Amid a wave of surprising news, however, the Arabtec share price fell just as precipitously in the five weeks since and closed last week at AED 4.26 — levels last seen in early April. What makes this slide stand out was that the company started to dominate the trading activity on the DFM with high volumes of share sales around June 8, ahead of a series of surprising disclosures. On June 11, the company posted a press release among its official company disclosures on the DFM, in which chief executive Hasan Ismaik dismissed “rumors” about the company’s share price in the two preceding days as well as rumors about its future plans, without refuting any allegation or even specifying what either rumor might be.
On June 12, the company added another disclosure — posted only in Arabic — denying that it planned any new listing of a unit on the DFM and on June 15, it announced a board meeting for June 18 to discuss projects and “other business.” In the meanwhile, the selloff of Arabtec shares continued as the market was treated to news that Ismaik had expanded his personally held stake from 8 percent earlier in the year to 21.5 percent by late May and then to almost 29 percent by June 15.
At the same time, the largest institutional investor in Arabtec, a unit of Abu Dhabi state owned International Petroleum Investment Company (IPIC) that goes by the name of Aabar Investments, caused nervousness among investors by reducing its stake in Arabtec to around 19 percent from 21.6 percent in share sales between June 8 and 10. Subsequent news that Aabar had divested of another 4.6 percent were based on information on the DFM website that the market operator described on June 15 as “temporary system glitch” in the last trading hour.

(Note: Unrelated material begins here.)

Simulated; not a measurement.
{"material": "P4₂/nmc ZrO₂(101) on monolayer HfS₂", "what": "A dielectric film's permittivity, and the inverse capacitance of its ideal interface, calculated in r²SCAN+rVV10", "check_against_measurements": "The interface capacitance from this method failed its check against measurements, so it is only an ideal, abrupt interface's and shouldn't be taken for a real device's. On six measured capacitors it did worse than guessing, being about 60 m²/F too low for two of amorphous Al₂O₃, for which sapphire stood in, and from 7 too low to 9 too high for the others. The permittivities were far better than guessing, but also missed the bars that were set beforehand: the static one through a few crystals with soft modes, and the electronic one narrowly.", "cell": {"method": "Both lattices are from r²SCAN+rVV10 in VASP, and the channel is strained to fit the film. This is the pair's smallest fit, whose faces needn't be those that would grow. The learned potential PET-MAD, with D3's dispersion, relaxed 32 placings and chose the endings and how the two lie, on a thicker channel that was then cut to one layer. r²SCAN+rVV10 in our DFT code then relaxed the stack to 0.01 eV/Å, within any symmetry that it nearly had, and with the channel's furthest plane of atoms held where that potential left it. The DFT runs have no spin. It wasn't searched for unstable modes, and nothing tests whether the two would react.", "film": {"bulk_lattice_lengths_A": [3.596, 3.596, 5.201], "atoms": 48, "thickness_between_outer_atoms_A": 22.3, "plane_at_the_interface_before_relaxing": "2 O"}, "channel": {"bulk_lattice_lengths_A": [3.63, 3.63, 5.885], "atoms": 6, "thickness_between_outer_atoms_A": 2.9, "plane_at_the_interface_before_relaxing": "2 S", "strain_in_the_plane": "+0.6% and −0.9%"}, "shortest_distance_across": "3.14 Å, from the channel's S to the film's O"}, "warnings": ["The film meets the channel with a bare cut of its crystal, whose atoms lack neighbours. A real, passivated face may lie further off, and each Å of vacuum adds 11.3 m²/F."], "definitions": "The permittivity is along the film's normal. For a film of thickness t, 1/C per area is t/(ε ε₀) plus this one interface's inverse capacitance, and a capacitor's other interface adds its own. t counts from where the film would begin if all its atoms had the density of its middle, and each Å by which that plane is moved into the film adds 11.29/ε m²/F. A negative value only means that the film acts thinner than t. The added oxide thickness is the same quantity in Å of SiO₂. The channel's quantum capacitance is left out, and is a further term in series, which can be far larger. Here t counts from 1.77 Å above the channel's highest atom. Our DFT code's own output counts t from the input's dielectric_boundary, midway between the two sides, so it prints another value.", "with_relaxed_ions": {"method": "r²SCAN+rVV10, on 8×4 k-points with 0.026 eV of Fermi–Dirac smearing. A charged sheet over the film draws in 3×10¹² electrons per cm², and the values come from a straight line through the potential's change in the film. The ions relax in its field, at 0 K, with the film free along its normal and in shear but clamped in its plane. Constant forces cancel those that the first relaxation left.", "program": "Our DFT code (PAW, 500 eV)", "known_error": "The permittivity was a median of 4% from measurements at room temperature, on 39 crystals, but four of the five measured above 30 came out 18 to 110% too high. The inverse capacitance failed its check, and in trials on about 40 stacks a thicker film, a tighter relaxation or an electrode's finer k-mesh moved it by up to 0.8 m²/F, but for one that then fell into another structure.", "warnings": ["Some of these results are doubtful; see the notes after them."], "why_null": "The film is too thin or uneven for one permittivity, which varies by 5% in its middle.", "errors_from_the_lines_bend_and_any_leak_alone": {"permittivity": 2.0, "inverse_capacitance_m2_per_F": 0.1}, "static_permittivity": null, "inverse_interface_capacitance_m2_per_F": 5.2, "added_oxide_thickness_A": 1.8, "notes_on_the_results": {"warnings": ["The gate stack's results may be inaccurate because the permittivity varies by 4.6% near the middle of the film. Use a thicker film of one material.", "So high a permittivity rests on a soft mode, and is very sensitive to the lattice and the temperature."]}}, "with_frozen_ions": {"method": "r²SCAN+rVV10, on 8×4 k-points with 0.026 eV of Fermi–Dirac smearing. A charged sheet over the film draws in 3×10¹² electrons per cm², and the values come from a straight line through the potential's change in the film. The ions are frozen.", "program": "Our DFT code (PAW, 500 eV)", "known_error": "The permittivity was 5% too high on average, against 36 measured crystals. This inverse capacitance wasn't compared with measurements. A k-mesh twice as fine moved it by up to 0.3 m²/F on ten electrodes. VASP repeated it within 0.5 on five of the six stacks that had a value in both codes.", "errors_from_the_lines_bend_and_any_leak_alone": {"permittivity": 0.003, "inverse_capacitance_m2_per_F": 0.02}, "electronic_permittivity": 5.11, "inverse_interface_capacitance_m2_per_F": 6.6, "added_oxide_thickness_A": 2.3}, "bulk_crystal": {"method": "The dielectric response of the film's bulk crystal in r²SCAN+rVV10, along the film's normal, at 0 K and in a fixed cell", "program": "our DFT code", "known_error": "Against measurements, the electronic value was 5% too high on average (41 crystals). The static one was a median of 5% off (43), but up to 60% too high where a mode is soft, and over three times too high in rutile.", "warnings": ["Some of these results are doubtful; see the notes after them."], "pressure_at_this_lattice_GPa": -0.3, "static_permittivity": 49.9, "electronic_permittivity": 5.11, "notes_on_the_results": {"warnings": ["The static dielectric tensor may be off by 0.1% because a polar mode is soft. Rerun with .accuracy('high') and without any SCF tolerance, then compare the two tensors."]}}, "structure": {"about": "As relaxed above. The first 48 atoms are the film's.", "cell_in_the_plane_A": [[3.596, 0.0], [0.0, 6.323]], "symbols": "O O Zr Zr O O O O Zr Zr O O O O Zr Zr O O O O Zr Zr O O O O Zr Zr O O O O Zr Zr O O O O Zr Zr O O O O Zr Zr O O S Hf S S Hf S", "positions_A": "1.80 3.66 33.62; 0.00 0.17 33.42; 0.00 2.48 32.68; 1.80 5.54 32.80; 1.80 1.59 32.12; 3.60 4.36 31.86; 1.80 5.76 30.71; 0.00 2.22 30.46; 0.00 4.53 29.81; 1.80 1.33 29.87; 1.80 3.65 29.23; 3.60 0.10 28.96; 1.80 1.52 27.77; 0.00 4.28 27.48; 0.00 0.26 26.88; 1.80 3.40 26.90; 1.80 5.72 26.30; 0.00 2.13 26.00; 1.80 3.58 24.82; 0.00 -0.01 24.53; 0.00 2.30 23.93; 1.80 5.46 23.95; 1.80 1.45 23.35; 0.00 4.18 23.05; 1.80 5.63 21.87; 0.00 2.04 21.58; 0.00 4.35 20.98; 1.80 1.18 20.99; 1.80 3.49 20.40; 0.00 6.23 20.10; 1.80 1.35 18.92; 0.00 4.09 18.63; 0.00 0.08 18.03; 1.80 3.23 18.04; 1.80 5.53 17.45; 0.00 1.96 17.15; 1.80 3.39 15.96; 3.60 6.16 15.69; 3.60 2.15 15.06; 1.80 5.28 15.12; 1.80 1.26 14.46; 0.00 4.04 14.22; 1.80 5.45 13.06; 3.60 1.89 12.80; 0.00 4.25 12.14; 1.80 1.01 12.23; 1.80 3.31 11.53; 0.00 6.14 11.33; 1.80 3.14 6.00; 0.00 2.08 7.44; 0.00 4.17 8.88; 0.00 6.29 6.01; 1.80 5.23 7.45; 1.80 1.02 8.89"}, "run_times": ["structure search with the learned potential PET-MAD and D3 (60 atoms): 101 s on 16 vCPUs (Intel Xeon).", "r²SCAN+rVV10 relaxation of the stack in our DFT code (54 atoms): 80 s on 16 vCPUs (AMD EPYC).", "r²SCAN+rVV10 gating of the stack with frozen ions in our DFT code (54 atoms): 153 s on 16 vCPUs (AMD EPYC).", "r²SCAN+rVV10 gating of the stack with relaxed ions in our DFT code (54 atoms): 942 s on 16 vCPUs (AMD EPYC).", "r²SCAN+rVV10 dielectric response of the bulk crystal in our DFT code (6 atoms): 16 s on 16 vCPUs (AMD EPYC)."]}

All this was topped on June 19, however, when Arabtec announced the results of its June 18 board meeting, revealing that the “other business” discussed by the board constituted the resignation of the company’s CEO and since quite recently, largest shareholder, Ismaik. The stock predictably tanked again when this bombshell hit. By time of this writing on June 23, Bloomberg and Reuters news services cited “sources” saying that a key executive and an unspecified number of employees had been dismissed.
However, there was no DFM market statement by Arabtec to this extent and the corporate website only reflected the revision of board membership announced in the June 19 DFM disclosure. The website also did not any provide information on the Arabtec viewpoint of the developments since the beginning of June. However, those looking for insights into the company’s business approach could gain incisive flashes of enlightenment on what Arabtec (or its public relations writers) called “our commitment.”

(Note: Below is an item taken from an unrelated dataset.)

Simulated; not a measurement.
{"formula": "AgGaO2", "space_group": "Pna2_1", "property": "vacancy", "of": {"defect": "O vacancy", "site": ["O", "4a", 0.1173, 0.1669, 0.4267], "charge": 0}, "method": {"name": "r²SCAN supercell, relaxed in a fixed cell", "program": "dft", "known_error": "In 25 pure metals the vacancy's energy was 0.3 eV from the measured one on average and up to 1.1 eV off, and O's in twelve oxides 0.8 eV and up to 1.9; no alloy or metallic compound was checked, and of magnetic compounds only two oxides, whose O vacancies were 0.3 and 0.9 eV too high."}, "notes": ["It is in a supercell of 64 atoms that repeats every 10.6 Å.", "In the compound the chemical potential of O is at most its element's, and wherever it is lower, the vacancy costs less by as much.", "Only the neutral defect was calculated, though in a crystal with a gap a charged one may cost less.", "An element's sites are numbered in the order in which the structure lists them.", "The remaining notes are on the crystal's structure and ground state.", "A real form can lie above another if it is made at high pressure or temperature. DFT can also misrank two forms, as r²SCAN puts rutile above anatase, and hcp Co above bcc.", "r²SCAN puts Cu's and Ag's filled d levels too high, so such a compound's gap is typically 0.8 to 1.5 eV too narrow, and can close."], "caution": "The crystal's structure or ground state is in some doubt; see the notes after the results.", "structure": {"cell": {"a": 5.531, "b": 7.161, "c": 5.504}, "sites": [["Ag", "4a", 0.0479, 0.1292, 0], ["Ga", "4a", 0.0624, 0.6243, 0.0035], ["O", "4a", 0.0395, 0.5814, 0.3327], ["O", "4a", 0.1173, 0.1669, 0.4267]], "relaxed_in": "r²SCAN", "starting_structure": "a measured one from the Crystallography Open Database"}, "values": {"formation_energy_with_its_atom_put_in_its_element_eV": 3.05, "the_same_with_no_atom_moved_eV": 3.96, "element_as": "O₂ molecules", "change_of_net_moment_muB": 0.0}, "ground_state": {"method": "r²SCAN", "program": "dft", "energy_above_hull_meV_per_atom": 89, "magnetic_order": "none"}, "notes_on_the_results": {"notes": ["Of the sites that DFT relaxed, the cheapest is O2.", "Relaxing moves the nearest atoms: 2 Ga by 0.09 Å inwards on average. The distances that shorten by 0.4 Å or more, to under 3.6 Å, are 1 Ag–Ag from 3.36 to 2.71 Å, 1 Ag–Ga from 3.34 to 2.70 Å, 1 Ag–Ga from 3.24 to 2.71 Å, 1 Ag–Ga from 3.51 to 2.78 Å, 1 Ag–Ga from 3.62 to 2.89 Å, 1 Ag–O from 3.72 to 3.24 Å and 2 more, which may include new bonds. Further out, 2 Ag move by 0.6 to 0.7 Å.", "The crystal's gap in r²SCAN is 0.72 eV, and the vacancy leaves no level deep in it, and no free electrons or holes. Its filled levels lie up to about 0.1 eV above the valence band, so any electrons that it frees lie there or lower.", "A learned potential (PET-OMat) gave DFT its first guesses, and found no other low minimum by pushing the atoms around this vacancy. From the undistorted crystal, DFT reached the same energy. Also relaxed: O1, 0.06 eV higher (its largest move is Ag's 0.73 Å and its shortest new contact is Ag–Ag at 2.66 Å).", "The remaining notes are on the crystal's structure and ground state.", "The crystal lies 89 meV per atom above another structure of this formula, one from the Materials Project in space group P6_3/mmc."]}, "run_times": {"this_property": ["The learned potential PET-OMat, relaxations of a supercell with a vacancy (63 atoms, 2 defect positions): 66 s on 16 vCPUs (Intel Xeon).", "r²SCAN relaxation in a fixed cell, 5 runs (16 k-points): from 63 s (64 atoms, 5 steps) to 96 s (63 atoms, 8 steps) on 16 vCPUs (AMD EPYC), summing to 6.6 min.", "r²SCAN single point, 12 runs (63 atoms): from 42 s (16 k-points) to 97 s (48 k-points) on 16 vCPUs (AMD EPYC), summing to 13 min.", "r²SCAN single point, 2 runs (16 atoms): 14 s (64 k-points) and 26 s (192 k-points) on 4 vCPUs (AMD EPYC).", "Together these used 5.7 vCPU-hours.", "Its runs, timed or not, include those on the perfect crystal, but not any shared ones behind its element's energy."]}}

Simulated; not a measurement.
{"formula": "MnTe2", "space_group": "Pa-3", "property": "magnetic ground state among collinear orders", "method": {"name": "r²SCAN+rVV10", "program": "dft", "known_error": "On metals of V to Ni other than oxides and halides in our tests, it told rightly whether a magnet has a net moment or is an antiferromagnet in 82 of 96, made strong magnets' net moments 14% too large on average, and gave moments to 13 of 22 that have no magnetic order. Its competing phases and elements may have used one too. Put on one zero, their energies agreed within 0.13 meV per atom in nine of ten, but about one magnetic run in fifty ended in another state."}, "notes": ["The moments are spins alone, and a site's is that within a sphere whose radius is about 0.4 of its atom's shortest bond.", "The values with spin–orbit coupling rest on a further run, with no atom moved and the spins started along c. All the others leave it out.", "r²SCAN+rVV10 can give a metal moments that are too large, or that the real one lacks, and can choose the wrong order.", "r²SCAN's large moments on Mn made several metals' volumes over 5% too large in our tests."], "caution": "Some of these results are doubtful; see the notes after them.", "values": {"magnetic_order": "antiferromagnetic", "kind_of_order_is_decided_in_this_method": true, "net_moment_μB_per_formula_unit": 0.0, "site_moments_μB": {"Mn": [4.36, -4.36]}, "with_spin_orbit": {"sizes_of_spin_moments_μB": {"Mn": 4.35}}, "without_it_on_the_same_k_points": {"sizes_of_spin_moments_μB": {"Mn": 4.35}}, "list_of_orders": [{"order": "the ground state's order (spins opposed in 2/3 of the Mn–Mn pairs at 4.92 Å and none at 6.95 Å)", "energy_meV_per_magnetic_atom": -102}, {"order": "spins opposed in 2/3 of the Mn–Mn pairs at 4.92 Å and 1/3 at 6.95 Å", "energy_meV_per_magnetic_atom": -102}, {"order": "spins opposed in half of the Mn–Mn pairs at 4.92 Å and 2/3 at 6.95 Å", "energy_meV_per_magnetic_atom": -81}, {"order": "spins opposed in half of the Mn–Mn pairs at 4.92 Å and all at 6.95 Å", "energy_meV_per_magnetic_atom": -79}, {"order": "parallel spins", "energy_meV_per_magnetic_atom": 0}]}, "structure": {"cell": {"a": 6.898}, "sites": [["Mn", "4a", 0, 0, 0], ["Te", "8c", 0.3837, 0.3837, 0.3837]], "relaxed_in": "r²SCAN+rVV10", "starting_structure": "a measured one from the Crystallography Open Database"}, "measured": ["The measured magnetic order is antiferromagnetic, in a noncoplanar pattern, by neutron diffraction, on a single crystal, at low temperature (quoted by Liu et al., Nano Convergence, 2026).", "The measured ordered moment of its Mn atoms is 4.28 μB, at 4 K (Burlet et al., Physical Review B, 1997).", "A real order can be non-collinear, or repeat over a longer distance than any of the few arrangements that are calculated.", "An ordered moment that is measured by neutrons includes the orbital part, and in an antiferromagnet is lowered by zero-point fluctuations of the spins, while a calculated one is the spin within a sphere."], "ground_state": {"method": "r²SCAN+rVV10", "program": "dft", "energy_above_hull_meV_per_atom": 0}, "notes_on_the_results": {"notes": ["By their coarse meshes of k-points, the list's energies can be several meV off.", "Spins are opposed in 2/3 of the Mn–Mn pairs at 4.88 Å and in none at 6.90 Å. The spins form alternating (100) layers, 3.4 Å apart.", "This is the lowest state found from seven collinear starts. The list's distances and energies, per Mn, are from rougher runs with fewer k-points, on the structure relaxed from parallel spins. With the two compared states relaxed and with the full k-points, this state lies 110 meV per Mn below parallel spins. The list leaves out further states, from −76 up.", "In its magnetic order, a distortion strains the crystal by up to 0.3%, which is averaged out in the structure that is given. Before that averaging, Mn has 6 Te (2 at 2.86 and 4 at 2.89 Å).", "The ground state's bands, in r²SCAN+rVV10, touch or overlap only slightly, and that functional can close a real gap."]}}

“Arabtec Holding is a Publicly Listed Company and therefore we must be publicly open and transparent,” the page explained. The company claims to be bursting with integrity and ethical behavior via a code of conduct for executive on all levels. It also affirms that disclosure of “all material matters concerning the company’s activities should be timely and balanced”. However, the most recent minutes of a board meeting that can be accessed on the site date from August 7, 2012 and the most recent disclosure shown is dated July 7, 2013.

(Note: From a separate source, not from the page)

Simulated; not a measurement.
{"formula": "Fr3OI", "space_group": "P6_3/mmc", "property": "orbital make-up of the electronic states", "method": {"name": "r²SCAN+rVV10, with Löwdin's projections of the states", "program": "our DFT code", "known_error": "In our tests on 61 crystals, our DFT code and VASP agreed within 0.05 eV on a centre and 1 point on a share nine times in ten, but another choice of orbitals often changes a share by 10 to 60% of itself, and typically moves a centre by 0.1 eV, or by 0.3 for an early metal's d and 0.7 for a metal's p."}, "notes": ["Our DFT code projects the states on free atoms' orbitals, made orthogonal by Löwdin's method, and our own script averages over energy, so counts and shares are approximate.", "A shell's centre is the mean energy of the middle 80% of its filled states, over all its element's atoms, and its marks are the means around their 10% and 90% points. Its count includes its share of the bonds, so a formally empty shell has one too.", "What a shell has below the lowest energy that is counted, as in the 2s bands of N, O and F, is left out, so its count can be short.", "Energies are from the valence-band top, and states are counted down to −12 eV. A shell may have gaps between its marks, so its centre is a mean and needn't be a level. Weight in a distant band can pull a mark far out, and the centre too.", "The shares of the highest filled and the lowest empty state are means over any states that are degenerate with them. Those within 0.3 eV can differ, since a flatter band nearby can outweigh that state.", "These states are calculated without spin–orbit coupling, which would split I 5p.", "The remaining notes are on the crystal's structure and ground state.", "Nearly all the compounds of Fr from which the hull is built are copies of like elements' compounds, so a missing competing phase is likelier than usual.", "The gap in r²SCAN+rVV10 is typically 20 to 30% too narrow, by our tests."], "caution": "Some of these results are doubtful; see the notes after them.", "structure": {"cell": {"a": 8.153, "c": 7.172}, "sites": [["Fr", "6h", 0.8413, 0.6826, 0.25], ["O", "2a", 0, 0, 0], ["I", "2c", "1/3", "2/3", 0.25]], "relaxed_in": "r²SCAN+rVV10", "starting_structure": "a guess, made by putting other elements into another crystal's structure, with its cell estimated from like compounds, by learned potentials and a fit to DFT's volumes"}, "values": {"filled_shells": {"O 2p": {"electrons_per_atom": 5.4, "centre_eV": -0.15, "lower_mark_eV": -1.3, "upper_mark_eV": 0.0}, "I 5p": {"electrons_per_atom": 5.7, "centre_eV": -2.71, "lower_mark_eV": -2.9, "upper_mark_eV": -2.6}}, "shares_within_0.3_eV_of_the_valence_band_top_percent": {"O 2p": 86, "I 5p": 1, "the rest": 13}, "shares_within_0.3_eV_of_the_conduction_band_bottom_percent": {"I 5p": 1, "O 2p": 1, "the rest": 97}, "shares_of_the_highest_filled_state_percent": {"O 2p": 84, "the rest": 15}, "shares_of_the_lowest_empty_state_percent": {"the rest": 100}}, "ground_state": {"method": "r²SCAN+rVV10", "program": "our DFT code", "energy_above_hull_meV_per_atom": 0, "magnetic_order": "none"}, "notes_on_the_results": {"notes": ["The rest of the states lies in shells that aren't named, such as most elements' outer s, or in no orbital, as between the atoms. At the conduction-band bottom it is so large that the named shells are a poor description. Most metals' empty p shells aren't projected on, so their neighbours' counts and shares take in part of that weight.", "The remaining notes are on the crystal's structure and ground state.", "Rough estimates put some other structures of this formula higher. They rest partly on a stored DFT result in our DFT code's r²SCAN, shifted by a fit to the scale of our DFT code's r²SCAN+rVV10, and partly on a structure that a learned potential relaxed, and DFT didn't."]}, "run_times": {"this_property": ["Our DFT code, r²SCAN+rVV10 single point with density of states (10 atoms, 4×4×4 k-mesh, 8×8×8 k-mesh for the density of states): 27 s on 16 vCPUs (Intel Xeon)."]}}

Led by Arabtec’s continued slide — and with the holy month of Ramadan fast approaching — index readings and trading activities across Arab securities markets retreated in the year’s 25th week. Meanwhile, the top indices in the United States were shooting up to new records as the Federal Reserve was reassuring investors about the strength of and outlook for the American economy.
The region’s major markets fell noticeably in what was plainly one of the year’s most underperforming weeks for Arab equities. Benchmark indices for the Qatari, Kuwaiti, Egyptian and Dubai bourses dropped between 4 and 5 percent. Markets in Amman, Casablanca, Manama, Riyadh and Abu Dhabi lost between 1 and 3 percent. Muscat and Beirut could hardly be called gainers as each advanced by less than a tenth of a percent. A small green arrow signaling a one percent gain in the Tunindex was the best that the MENA had to offer.